DIRECTIONS FOR THIS TASK: Write out every line below that includes the word "volume".

AVAILABLE DATA:
Calculated properties

Compound & Space group & Case & Method & Remark & Result & lab value \\
\hline
AlO(OH) & Pmn21 & - & r2SCANh & - & isotropic shear modulus 150 GPa; Young's modulus of a randomly oriented polycrystal 349 GPa; Poisson coefficient ν in the isotropic approximation 0.168; elastic stiffness constant C$_{11}$ 446 GPa; elastic stiffness constant C$_{12}$ 74.3 GPa; elastic stiffness constant C$_{13}$ 107 GPa & shear modulus = 145.2 GPa (single crystal, Brillouin scattering) \\
hexagonal trisodium antimonide & - & on the r2SCAN+rVV10 structure & HSE06 with spin-orbit coupling & - & computed direct band gap 0.84 eV & band gap = 1.1 eV (hexagonal, n-type photocathode) \\
monoclinic Na$_{2}$ZnGe$_{2}$S$_{6}$ & Cc & - & DFT-r2SCAN & - & lattice parameter along the a axis 7.296 Å; length of lattice vector b 12.377 Å; unit-cell edge length c 11.535 Å; angle β between lattice vectors a and c 100.56 degrees & - \\
K2Si2O5 & Cc & - & r2SCAN+D3 & - & computed direct band gap 5.18 eV & - \\
NbPt3 & P21/m & - & MACE-MPA-0 (a learned potential that was trained on PBE), at its own relaxed structure and not DFT's & - & E$_{form}$ -0.67 eV per atom & - \\
C15 CsBi$_{2}$ & - & - & DFT-PBEsol & - & average volume per atom 37.2 Å^3/atom & - \\
beta-FeB & Pnma & - & DFT-r2SCAN & - & isotropic shear modulus 166 GPa; Young's modulus of a randomly oriented polycrystal 403 GPa; Poisson coefficient ν in the isotropic approximation 0.217; elastic stiffness constant C$_{11}$ 362 GPa; elastic stiffness constant C$_{33}$ 460 GPa; elastic stiffness constant C$_{66}$ 195 GPa & Young's modulus = 343.23 GPa (293 K), Poisson's ratio = 0.15 \\
beta-dipotassium chromate & - & - & revTPSS & - & lattice parameter along the a axis 7.717 Å; length of lattice vector b 5.951 Å; unit-cell edge length c 10.513 Å & a = 7.663, b = 5.922, c = 10.388 Å (diffraction, on the paper's own axes) \\
tetragonal AISe & - & - & HSEsol & - & average volume per atom 27.2 Å^3/atom & volume = 27.00 Å³/atom (diffraction) \\
aluminium nitride (AlN) & - & on the r2SCAN structure & G0W0 from HSE06 & - & computed energy gap 6.65 eV & band gap = 6.28 eV \\
α-cuprous azide & - & - & DFT-PBE & - & computed direct band gap 2.10 eV & band gap = 4.17 eV \\
tetragonal barium copper sulfide fluoride (BaCuSF) & P4/nmm & - & DFT (LDA) & - & lattice parameter along the a axis 3.982 Å; unit-cell edge length c 8.870 Å & a = 4.123, c = 9.033 Å \\
NbRh3 & Pm-3m & - & vdW-DF-cx & - & lattice parameter along the a axis 3.853 Å & a = 3.857 Å (diffraction) \\
B2 PdIn & - & - & DFT-PBE & - & longitudinal sound speed 3.81 km/s; shear sound velocity 1.66 km/s; T$_{Debye}$ 209 K & - \\
orthorhombic Cd$_{4}$P$_{2}$I$_{3}$ & Pbca & on the r2SCAN+rVV10 structure & B3LYP & - & computed direct band gap 2.69 eV & - \\
lithium fluoride (LiF) & - & - & rVV10 & - & computed energy gap 8.84 eV & band gap = 13.6 eV (direct) \\
Cu2ZnSnSe4 & I-42m & - & BLYP & - & computed energy gap 0.00 eV & Cu2ZnSnSe4 (I-4): band gap = 0.96 eV (300 K, direct, optical absorption) \\
spinel LiTi$_{2}$O$_{4}$ & Fd$\bar{3}$m & - & MS2 & - & lattice parameter along the a axis 8.370 Å & a = 8.405 Å (spinel, powder X-ray diffraction) \\
chalcopyrite copper gallium ditelluride & - & - & DFT-r2SCAN & - & average volume per atom 27.5 Å^3/atom & - \\
orthorhombic CsGdHgSe$_{3}$ & Cmcm & on the r2SCAN+rVV10 structure & r2SCAN+rVV10 with independent particles and HSE06's gap, where absorption reaches 1 per μm & - & computed E$_{g}$ (optical) 2.45 eV & band gap = 2.53 eV (orthorhombic, single crystal, (001) face) \\
monoclinic zinc hexathiohypodiphosphate (Zn$_{2}$P$_{2}$S$_{6}$) & C2/m & - & RPBE & - & E$_{form}$ -0.37 eV per atom & - \\
rock-salt strontium monoxide & - & - & optB86b-vdW & - & E$_{form}$ -2.96 eV per atom & formation enthalpy = -141.2 kcal/mol \\
trigonal PGO (Pb$_{5}$Ge$_{3}$O$_{11}$) & P3 & - & revTPSS & - & E$_{form}$ -1.40 eV per atom & - \\
CsCl-type thallous bromide & - & - & LAK & - & computed direct band gap 2.69 eV & smallest direct gap = 3.02 eV (CsCl structure, 4.2 K, X6+ to X6-) \\
monoclinic zirconium trisulphide (ZrS$_{3}$) & P2$_{1}$/m & - & DFT (LDA) & the highest polar mode's & zone-center TO phonon frequency 505 cm-1 & - \\
andradite (Ca$_{3}$Fe$_{2}$Si$_{3}$O$_{12}$) & - & - & r2SCAN+D4 & in its own antiferromagnetic order & magnetization M 0.00 μ_B/atom & - \\
orthorhombic diiridium trisulfide (Ir$_{2}$S$_{3}$) & Pbcn & - & AM05 & - & lattice parameter along the a axis 8.413 Å; length of lattice vector b 5.985 Å; unit-cell edge length c 6.108 Å & - \\
BaFe2Se3 & Pnma & - & DFT (LDA) & - & spin moment at the Fe site 1.08 μB & ordered moment = 2.8 μB (orthorhombic Pnma, powder, for Fe, neutron scattering) \\
β-disilver telluride & - & - & BLYP & it relaxed far from the starting structure; of the electrons alone, at long wavelengths & RI 1.79; double refraction 0.599 & refractive index = 3.4 (β, long-wavelength limit, reflection and transmission) \\
1T-CrTe2 & P-3m1 & - & DFT-r2SCAN & - & E$_{form}$ -0.36 eV per atom & - \\
In & I4/mmm & - & rev-vdW-DF2 & - & elastic stiffness constant C$_{33}$ 43.2 GPa; elastic stiffness constant C$_{44}$ 4.4 GPa; elastic stiffness constant C$_{66}$ 4.8 GPa & C33 = 44.4 GPa (single crystal, 293 K), C44 = 6.6 GPa (tetragonal), C66 = 12 GPa (tetragonal, In type) \\
rhombohedral perovskite lanthanum aluminum oxide & - & - & LAK & - & E$_{form}$ -3.57 eV per atom & formation enthalpy = -3588 kJ/mol for La2Al2O6 (298 K) \\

EXPECTED OUTPUT:
C15 CsBi$_{2}$ & - & - & DFT-PBEsol & - & average volume per atom 37.2 Å^3/atom & - \\
tetragonal AISe & - & - & HSEsol & - & average volume per atom 27.2 Å^3/atom & volume = 27.00 Å³/atom (diffraction) \\
chalcopyrite copper gallium ditelluride & - & - & DFT-r2SCAN & - & average volume per atom 27.5 Å^3/atom & - \\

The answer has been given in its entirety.